What would the courts say about a Nissan ad that said "suddenly the speed of light doesn't seem so fast" and that about a car that barely tops a hundred?

2:10:00 PM  
Blogger Libby Spencer said...

Hey Ruth, Going after them for campaign violations would be too complicated. Consumer protection would be easier I'd think.

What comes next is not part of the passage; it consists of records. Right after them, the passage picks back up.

crystal	space group	case	method	remark	result	experiment
hcp Hf	P63/mmc	+2% biaxial strain in the (0001) plane, other dimensions held	DFT (PBEsol)	-	average DOS within approximately ±0.2 eV of the Fermi level 0.791 states/eV per atom; mean Fermi speed 4.019 10⁵ m/s; polarization-averaged intraband plasma energy 4.237 eV; in-plane Drude plasma frequency 4.226 eV; Drude ħω_p (c-axis component) 4.260 eV; bulk resistivity × MFP, directional mean 13.45 10⁻¹⁶ Ω m²	-
calcium palladium arsenide (CaPd2As2)	I4/mmm	at the lattice parameters of SrPd2As2	DFT (PBEsol)	-	average DOS within approximately ±0.2 eV of the Fermi level 0.382 states/eV per atom	-
L12 Ag3In	-	-	r²SCAN+D3(BJ)	doubtful	average DOS within approximately ±0.2 eV of the Fermi level 0.284 states/eV per atom	-
intermetallic Al2Ti	Immm	at the lattice parameters of Al2Cu	DFT (PBEsol)	-	average DOS within approximately ±0.2 eV of the Fermi level 1.157 states/eV per atom; mean Fermi speed 2.770 10⁵ m/s	-
omega-titanium	-	uniaxially strained by -1% along [1-100]	DFT (PBEsol)	-	average DOS within approximately ±0.2 eV of the Fermi level 0.946 states/eV per atom; mean Fermi speed 2.335 10⁵ m/s; polarization-averaged intraband plasma energy 3.319 eV; bulk resistivity × MFP, directional mean 13.70 10⁻¹⁶ Ω m²; total energy per atom referenced to zero strain 0.890 meV per atom; uniaxial tensile stress (negative in compression) -1.651 GPa	unstrained Ti (P63/mmc): plasma energy 2.52 eV (Drude fit by eye to infrared optical constants)
phi-AgIn2	-	-	DFT (PBE)	-	average DOS within approximately ±0.2 eV of the Fermi level 0.416 states/eV per atom	-
AlB2-type titanium diboride	-	-	DFT-LDA	-	average DOS within approximately ±0.2 eV of the Fermi level 0.124 states/eV per atom	-
rock-salt lanthanum monotelluride	-	-	r2SCAN meta-GGA	-	average DOS within approximately ±0.2 eV of the Fermi level 0.681 states/eV per atom; mean Fermi speed 6.632 10⁵ m/s; polarization-averaged intraband plasma energy 4.960 eV; bulk resistivity × MFP, directional mean 14.12 10⁻¹⁶ Ω m²	-
iridium(IV) oxide	P42/mnm	under biaxial strain of +2.4% in the (001) plane	r2SCAN meta-GGA	-	average DOS within approximately ±0.2 eV of the Fermi level 0.510 states/eV per atom; total energy per atom referenced to zero strain 17.36 meV per atom; mean in-plane normal stress in the tension-positive convention 10.46 GPa	-
intermetallic LiMgAgSn	F-43m	-	DFT-LDA	-	average DOS within approximately ±0.2 eV of the Fermi level 0.175 states/eV per atom; mean Fermi speed 8.858 10⁵ m/s; Hill-averaged shear modulus GH 20.94 GPa; Young's modulus E in the Hill approximation 56.81 GPa; single-crystal elastic constant C11 71.97 GPa; single-crystal elastic constant C12 62.98 GPa	-
B2 cobalt monoaluminide	Pm-3m	under biaxial strain of +1.5% in the (111) plane	BLYP	-	average DOS within approximately ±0.2 eV of the Fermi level 0.503 states/eV per atom; mean Fermi speed 2.911 10⁵ m/s; polarization-averaged intraband plasma energy 3.933 eV; in-plane Drude plasma frequency 3.932 eV; Drude ħω_p (c-axis component) 3.935 eV; bulk resistivity × MFP, directional mean 17.03 10⁻¹⁶ Ω m²	-
hafnium niobium carbide (HfNbC)	R3m	-	DFT (PBE)	-	average DOS within approximately ±0.2 eV of the Fermi level 0.658 states/eV per atom; mean Fermi speed 3.833 10⁵ m/s	-
scandium silver nitride (Sc3AgN)	Pm-3m	at the lattice parameters of Sc3InN	DFT-LDA	-	average DOS within approximately ±0.2 eV of the Fermi level 1.436 states/eV per atom	-
B2 RuV	-	-	DFT (PBEsol)	-	average DOS within approximately ±0.2 eV of the Fermi level 1.530 states/eV per atom; mean Fermi speed 3.141 10⁵ m/s; polarization-averaged intraband plasma energy 6.037 eV; bulk resistivity × MFP, directional mean 5.059 10⁻¹⁶ Ω m²	-
L21 AlCu2Zr	-	-	r²SCAN+SOC	-	average DOS within approximately ±0.2 eV of the Fermi level 0.292 states/eV per atom; mean Fermi speed 7.695 10⁵ m/s	-
ZrTiC	R3m	-	DFT-LDA	-	average DOS within approximately ±0.2 eV of the Fermi level 0.508 states/eV per atom; mean Fermi speed 3.368 10⁵ m/s	-
L12 Pd3Ti	Pm-3m	-	DFT (PBEsol)	doubtful	average DOS within approximately ±0.2 eV of the Fermi level 0.314 states/eV per atom	-
Heusler LuPbPd2	Fm-3m	-	DFT-LDA	-	average DOS within approximately ±0.2 eV of the Fermi level 0.439 states/eV per atom; mean Fermi speed 6.152 10⁵ m/s	-
intermetallic SrGa4	I4/mmm	-	r2SCAN meta-GGA	-	average DOS within approximately ±0.2 eV of the Fermi level 0.185 states/eV per atom	-
W2Ta	I4/mmm	on the lattice of W2Mo	PBE+SOC	-	average DOS within approximately ±0.2 eV of the Fermi level 0.395 states/eV per atom; mean Fermi speed 7.896 10⁵ m/s	-
B1 tantalum(IV) carbide	-	under biaxial strain of +1% in the (001) plane	r2SCAN meta-GGA	-	average DOS within approximately ±0.2 eV of the Fermi level 0.310 states/eV per atom; mean Fermi speed 9.808 10⁵ m/s; polarization-averaged intraband plasma energy 8.333 eV; in-plane Drude plasma frequency 8.319 eV; Drude ħω_p (c-axis component) 8.363 eV; bulk resistivity × MFP, directional mean 7.082 10⁻¹⁶ Ω m²	unstrained TaC (Fm-3m): plasma energy 7.9 eV (fit to optical phase data)
intermetallic NbRh2Al	P4/mmm	-	DFT (PBEsol)	-	average DOS within approximately ±0.2 eV of the Fermi level 0.543 states/eV per atom; mean Fermi speed 5.675 10⁵ m/s; Hill-averaged shear modulus GH 114.9 GPa; Young's modulus E in the Hill approximation 295.7 GPa; single-crystal elastic constant C11 401.8 GPa; single-crystal elastic constant C12 122.5 GPa	-
lanthanum nickel phosphide (LaNi2P2)	I4/mmm	-	DFT (PBEsol)	-	average DOS within approximately ±0.2 eV of the Fermi level 0.363 states/eV per atom; Hill-averaged shear modulus GH 85.52 GPa; Young's modulus E in the Hill approximation 212.9 GPa; single-crystal elastic constant C11 268.1 GPa; single-crystal elastic constant C12 79.14 GPa; single-crystal elastic constant C13 96.68 GPa	-
lutetium rhodium boride (LuRh3B)	Pm-3m	at the lattice parameters of ScRh3B	DFT-LDA	-	average DOS within approximately ±0.2 eV of the Fermi level 0.605 states/eV per atom	-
At the r2SCAN meta-GGA level, rhombohedral HfNi₃Cu₂ intermetallic (R3m, no. 160) shows a D_calc of 10.76 g/cc, an E_hull (compound itself excluded from the hull) of 42 meV/atom, a cohesive energy of 4.98 eV atom⁻¹ and a N(E_F) of 0.43 per eV per atom.
At the HSE06 hybrid DFT level, monoclinic Zn₃Na₂O₂Se₂ (C2/c, no. 15) shows a calculated direct band gap of 2.60 eV and a calculated band gap in the presence of spin-orbit coupling of 2.50 eV.
At the r2SCAN meta-GGA level, Sc2ZrN2 (Immm) shows a ΔE_f of -1.68 eV atom⁻¹.
According to r2SCAN meta-GGA, cubic Ca₂As₇I (P2₁3, no. 198) has an atomic volume of 26.1 A^3/atom.
According to r2SCAN meta-GGA, monoclinic CoNi₃Pt₂ intermetallic (C2/m, no. 12) has a ΔE_f of -0.08 eV atom⁻¹.
According to r2SCAN meta-GGA, orthorhombic tantalum iridium boride TaIrB₃ (Cmcm, no. 63) has a ΔE_f of -0.48 eV atom⁻¹.
According to r2SCAN meta-GGA, monoclinic TaLaOF₆ (P2₁, no. 4) has an incompressibility of 42 GPa.
At the HSE06 hybrid DFT level, tetragonal GaZn₂PN₄ (I-4, no. 82) shows an atomic volume of 10.6 A^3/atom.
At the revTPSS level, monoclinic Pd₅Pb₃ intermetallic (C2/c, no. 15) shows a total magnetic moment per atom of 0.00 Bohr magnetons per atom.
According to r2SCAN meta-GGA, Y4O4TeF2 (R-3m) has a calculated direct band gap of 1.40 eV.
At the a learned potential, on a structure that the potential relaxed and DFT didn't level, tetragonal Nb₆Ba₄O₁₁F₂ (I4/mmm, no. 139) shows a mean atomic volume of the structure optimised with a machine-learned potential and not with DFT of 14.34 A^3/atom, an E_f (MLIP energy and geometry, not DFT-relaxed) of -2.862 eV atom⁻¹ and a MLIP energy above competing phases (MLIP-relaxed structure, no DFT relaxation) of 149 meV/atom.
At the HSE06 hybrid DFT level, monoclinic BaBiO3 (C2/m) shows a total magnetic moment per atom of 0.00 Bohr magnetons per atom.
At the r2SCAN meta-GGA level, hexagonal ThPt₃Be₂ intermetallic (P6/mmm, no. 191) shows a total magnetic moment per atom of 0.04 Bohr magnetons per atom.
According to r2SCAN meta-GGA, interstitial He in orthorhombic calcium lanthanum nitride CaLaN₃ (Cmcm, no. 63) has a He binding energy (one added atom) of -1.42 eV, an excess volume of the cell with one added He atom over the pristine cell of 8.4 Å3 and a change in total cell magnetisation on addition of one helium atom of 0.00 μB.
At the r2SCAN meta-GGA level, orthorhombic titanium rhenium silicide TiRe₄Si (Cmmm, no. 65) shows a shear modulus of 166 GPa and a Young's modulus of elasticity of 423 GPa.
According to r2SCAN meta-GGA, rutile-type FeO₂ has a ΔE_f of -1.42 eV atom⁻¹.
At the the study of a defect (r2SCAN, against HSE06's band edges) level, interstitial F in Be3Si3B2N8 (Pc) shows a ΔE_f of the defect at midgap under optimal growth conditions for its formation of 5.87 eV and a F_i formation energy (E_F at midgap, elemental F reference) of 1.57 eV.
According to r2SCAN meta-GGA, a (11-20) slab of rhombohedral Co₅Fe₃V₃Ta₅Li₃Si₈ (R3m, no. 160) (nonmagnetic calculation) has a work function of 3.99 eV.
According to RPBE, a (010) slab of orthorhombic ErPdGa₂ intermetallic (Cmcm, no. 63) has an energy of carbon adsorption with the revised Perdew–Burke–Ernzerhof (RPBE) functional of 2.30 eV.
At the r2SCAN+U+rVV10 level, rhombohedral CsNi₂SiO₇As (R-3, no. 148) shows an incompressibility of 83 GPa.
According to r2SCAN meta-GGA, a neutral O vacancy in triclinic AlAsO₄ (P-1, no. 2) has a change in net spin moment caused by a single vacancy of 0.00 μB.
At the HSE06+D3 level, YIn3N4 (I-42m) shows a calculated direct band gap of 2.02 eV, a calculated band gap in the presence of spin-orbit coupling of 1.88 eV, a D_calc of 6.47 g/cc and an E_hull (compound itself excluded from the hull) of 127 meV/atom.
According to r2SCAN+U, rhombohedral manganese titanium vanadium oxide MnTiV₄O₁₄ (R-3, no. 148) has a shear modulus of 38 GPa and a Young's modulus of elasticity of 80 GPa.
At the r2SCAN meta-GGA level, Fe8Co11Ge4 (P-42m) shows a largest atom-resolved magnetic moment of 3.10 μB, a saturation magnetic polarisation J_s of 1.76 T, an abs((N_↑ − N_↓)/(N_↑ + N_↓)) at E_F of 94 % and an energy of the lowest non-ferromagnetic order relative to the ferromagnetic state of 154 meV per magnetic atom.
At the r2SCAN meta-GGA level, tetragonal calcium lanthanum iron arsenide Ca₃LaFe₈As₈ (P4/mmm, no. 123) shows a total magnetic moment per atom of 0.00 Bohr magnetons per atom.
At the HSE06 hybrid DFT level, InRe3N6 (P31) shows a calculated band-gap energy of 1.03 eV.
At the r2SCAN meta-GGA level, rhombohedral scandium hafnium gallium carbide Sc₂Hf₂GaC₃ (R-3m, no. 166) shows an incompressibility of 134 GPa.
At the the study of adsorption in HSE06 (starting from r2SCAN+rVV10's structures) level, a (110) slab of cubic Sn₄Cd₄AgRh₄Li₃ (P-43m, no. 215) (remark: on one of two sides that nearly tie) shows a hydrogen adsorption energy calculated with the HSE06 hybrid functional of -0.40 eV.
According to r2SCAN+rVV10, a (221) slab of cubic perovskite BaGeO₃ (Pm-3m, no. 221) has a surface energy σ of 1.26 J/m^2.
According to r2SCAN meta-GGA, CaCu2O2 (I41/amd) has a shear modulus of 31 GPa and a Young's modulus of elasticity of 83 GPa.
According to HSE06 hybrid DFT, orthorhombic LiSi₃CN₃ (Cmc2₁, no. 36) has an atomic volume of 9.6 A^3/atom.
At the r2SCAN meta-GGA level, orthorhombic MgYPO₂N₂ (Pnma, no. 62) shows a ΔE_f of -2.19 eV atom⁻¹.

Fogg, as I say, it doesn't matter if the case succeeds. Since Fox is getting all this free press anyway for lying, I'm just trying to think of a way to make the coverage more negative. Again, if Orly Taitz can do it with a thoroughly bogus case...

9:10:00 AM  
Blogger Ruth said...

Consumers should be protected from a tv station that is a running ad for its party affiliation. But I know that I'm a dreamer.

1:10:00 PM  
Blogger Libby Spencer said...

We're both dreamers that way Ruth. :)

4:18:00 PM  
Blogger TravDawg said...

Great writeup. I said the same thing to myself today, why not sue Fox "news?" Their whole "fair and balanced news" slogan is complete fraud. Can a Snickers bar claim to have zero calories if it doesn't? Can I tell people I'm a real estate broker and sell their house? Of course not. I think the fair and balanced "news" station is a cut and dry case. Any ethical judge and jury without bias for or against Fox would call it consumer fraud. If I thought about suing and you thought about it I guarantee 10s of thousands have thought of it as well, and if they speak loud enough millions will follow. But then again, like you said, all you need is one.